• TEXT SECTION:

+--

California is burning through its wildfire funds

Good morning, California.

Local governments have set sights on taxing soda. Enter Californians for Accountability and Transparency in Government Spending, a campaign committee set up to promote a November initiative to ban local taxes and fees without approval of two-thirds of the voters. Top funder: Soda companies at $5 million-plus.

Who should pay for wildfires?

Insurance Commissioner Dave Jones, center, confers with lawmakers and staff before a hearing on bills intended to help homeowners damaged by the Wine Country Fire.

Burned-out homeowners struggling to recover from the most destructive fires in California history are packing the Capitol and calling legislators a lot these days.

The numbers: Nearly 9,000 wildfires scorched 1.2 million acres, destroying 10,800 structures, more than in the previous nine years combined. Forty six people died in Northern California and 21 in Santa Barbara County. Losses exceed $11 billion.

Eighty percent of the 3,000 families who lost their homes have not settled with insurance companies, Santa Rosa Mayor Chris Coursey, in the Capitol to argue for burned out homeowners, told me.

“The insurance industry lobbyists are working hard and have a lot of influence,” Insurance Commissioner Dave Jones said, heading into a committee hearing at the Capitol this week.

A few points:

  • Homeowners and their lawyers seek legislation to force insurance companies into more favorable terms.

  • Insurance companies will fight legislation that tilts toward homeowners and want to force Pacific Gas & Electric Company, the main Northern California utility, to cover fire costs.

  • PG&E went into bankruptcy during the energy crisis in the early 2000s, and could face a similar fate, though CALmatters’ Laurel Rosenhall documented a recent jump in PG&E’s stock price, when Gov. Jerry Brown announced the state would update liability laws for utility companies.

The California Public Utilities Commission must determine who pays: PG&E stockholders, ratepayers or some combination. CPUC President Michael Picker attributes the fires to climate change, and told me he is waiting for more legislative direction.

Longtime Capitol lobbyist Patrick McCallum escaped the Wine Country fire by running with his wife, Sonoma State University President Judy K. Sakaki, barefoot through flames at 4 a.m. They are living in a rental, $1 million apart from an insurance-company offer.

+--

• WHAT IS REQUIRED:
According to the text above on California wildfires, to what does CPUC President Michael Picker attribute the fires?

• RECORDED INFORMATION:
+--

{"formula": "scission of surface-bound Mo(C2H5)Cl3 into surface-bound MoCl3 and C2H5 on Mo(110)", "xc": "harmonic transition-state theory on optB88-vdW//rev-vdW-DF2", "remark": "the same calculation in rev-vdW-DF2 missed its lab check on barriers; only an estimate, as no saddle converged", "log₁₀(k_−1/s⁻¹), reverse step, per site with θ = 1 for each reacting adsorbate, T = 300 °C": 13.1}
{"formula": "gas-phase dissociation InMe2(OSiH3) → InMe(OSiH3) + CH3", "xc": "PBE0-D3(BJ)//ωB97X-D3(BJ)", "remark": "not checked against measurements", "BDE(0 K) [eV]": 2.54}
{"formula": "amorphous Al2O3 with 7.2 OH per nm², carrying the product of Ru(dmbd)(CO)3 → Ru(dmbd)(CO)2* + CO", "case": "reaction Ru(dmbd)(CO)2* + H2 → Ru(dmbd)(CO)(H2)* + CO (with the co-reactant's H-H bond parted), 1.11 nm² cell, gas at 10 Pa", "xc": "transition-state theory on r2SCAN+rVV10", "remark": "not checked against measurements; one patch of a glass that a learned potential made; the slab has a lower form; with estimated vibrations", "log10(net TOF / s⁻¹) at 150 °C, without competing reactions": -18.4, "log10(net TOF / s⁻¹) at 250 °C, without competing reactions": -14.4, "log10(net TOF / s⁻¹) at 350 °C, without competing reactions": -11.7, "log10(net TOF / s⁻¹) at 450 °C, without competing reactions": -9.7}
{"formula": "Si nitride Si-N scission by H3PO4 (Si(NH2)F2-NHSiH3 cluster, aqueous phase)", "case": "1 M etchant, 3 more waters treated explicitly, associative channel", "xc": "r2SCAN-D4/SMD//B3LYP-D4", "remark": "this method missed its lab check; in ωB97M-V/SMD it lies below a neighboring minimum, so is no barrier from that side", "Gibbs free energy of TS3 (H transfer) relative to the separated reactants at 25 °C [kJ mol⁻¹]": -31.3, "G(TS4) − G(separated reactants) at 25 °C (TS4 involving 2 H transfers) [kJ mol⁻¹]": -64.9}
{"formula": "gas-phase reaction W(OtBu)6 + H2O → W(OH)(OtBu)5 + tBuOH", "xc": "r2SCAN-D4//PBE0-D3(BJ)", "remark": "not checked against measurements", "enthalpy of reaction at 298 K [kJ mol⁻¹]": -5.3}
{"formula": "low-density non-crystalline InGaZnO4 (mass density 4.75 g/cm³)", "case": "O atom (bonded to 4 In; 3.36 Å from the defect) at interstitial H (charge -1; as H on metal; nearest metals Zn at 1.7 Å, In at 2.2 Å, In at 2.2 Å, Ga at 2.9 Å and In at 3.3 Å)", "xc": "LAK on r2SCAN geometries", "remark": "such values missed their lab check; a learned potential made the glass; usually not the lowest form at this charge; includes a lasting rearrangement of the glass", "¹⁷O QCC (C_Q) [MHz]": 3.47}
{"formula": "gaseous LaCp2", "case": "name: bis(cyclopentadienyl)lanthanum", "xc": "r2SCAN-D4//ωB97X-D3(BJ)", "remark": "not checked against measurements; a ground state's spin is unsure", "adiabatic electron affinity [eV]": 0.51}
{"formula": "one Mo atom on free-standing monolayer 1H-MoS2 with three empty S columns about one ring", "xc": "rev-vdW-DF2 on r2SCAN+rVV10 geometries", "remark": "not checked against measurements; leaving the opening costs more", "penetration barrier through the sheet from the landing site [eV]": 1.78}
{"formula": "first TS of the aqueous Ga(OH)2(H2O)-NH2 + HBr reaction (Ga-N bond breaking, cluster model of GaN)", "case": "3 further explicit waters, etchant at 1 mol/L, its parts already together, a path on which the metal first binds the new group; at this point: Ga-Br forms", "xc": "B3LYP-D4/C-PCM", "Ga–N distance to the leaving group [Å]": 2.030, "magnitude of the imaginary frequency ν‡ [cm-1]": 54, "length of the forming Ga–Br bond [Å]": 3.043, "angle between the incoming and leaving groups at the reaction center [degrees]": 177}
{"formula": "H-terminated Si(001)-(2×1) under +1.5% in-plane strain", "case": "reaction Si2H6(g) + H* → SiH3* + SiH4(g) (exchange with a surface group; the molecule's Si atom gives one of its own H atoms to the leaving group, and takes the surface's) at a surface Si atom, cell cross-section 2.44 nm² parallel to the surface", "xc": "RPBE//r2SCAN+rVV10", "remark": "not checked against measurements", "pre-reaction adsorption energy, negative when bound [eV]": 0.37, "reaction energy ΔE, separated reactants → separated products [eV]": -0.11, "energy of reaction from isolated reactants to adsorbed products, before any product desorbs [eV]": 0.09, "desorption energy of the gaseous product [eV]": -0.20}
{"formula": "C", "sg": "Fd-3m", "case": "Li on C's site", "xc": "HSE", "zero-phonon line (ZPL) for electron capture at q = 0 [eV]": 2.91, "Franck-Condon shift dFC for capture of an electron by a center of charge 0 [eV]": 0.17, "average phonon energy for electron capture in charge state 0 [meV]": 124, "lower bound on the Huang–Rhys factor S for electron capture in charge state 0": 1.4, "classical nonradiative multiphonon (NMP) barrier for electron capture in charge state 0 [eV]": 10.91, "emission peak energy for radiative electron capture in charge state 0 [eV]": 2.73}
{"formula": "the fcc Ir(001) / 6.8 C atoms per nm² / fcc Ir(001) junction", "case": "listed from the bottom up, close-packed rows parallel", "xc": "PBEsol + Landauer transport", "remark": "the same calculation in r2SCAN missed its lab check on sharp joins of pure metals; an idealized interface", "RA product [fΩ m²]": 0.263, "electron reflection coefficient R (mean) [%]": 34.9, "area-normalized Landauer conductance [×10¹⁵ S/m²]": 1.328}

+--

• OUTPUT FOR THIS TASK:
Climate change.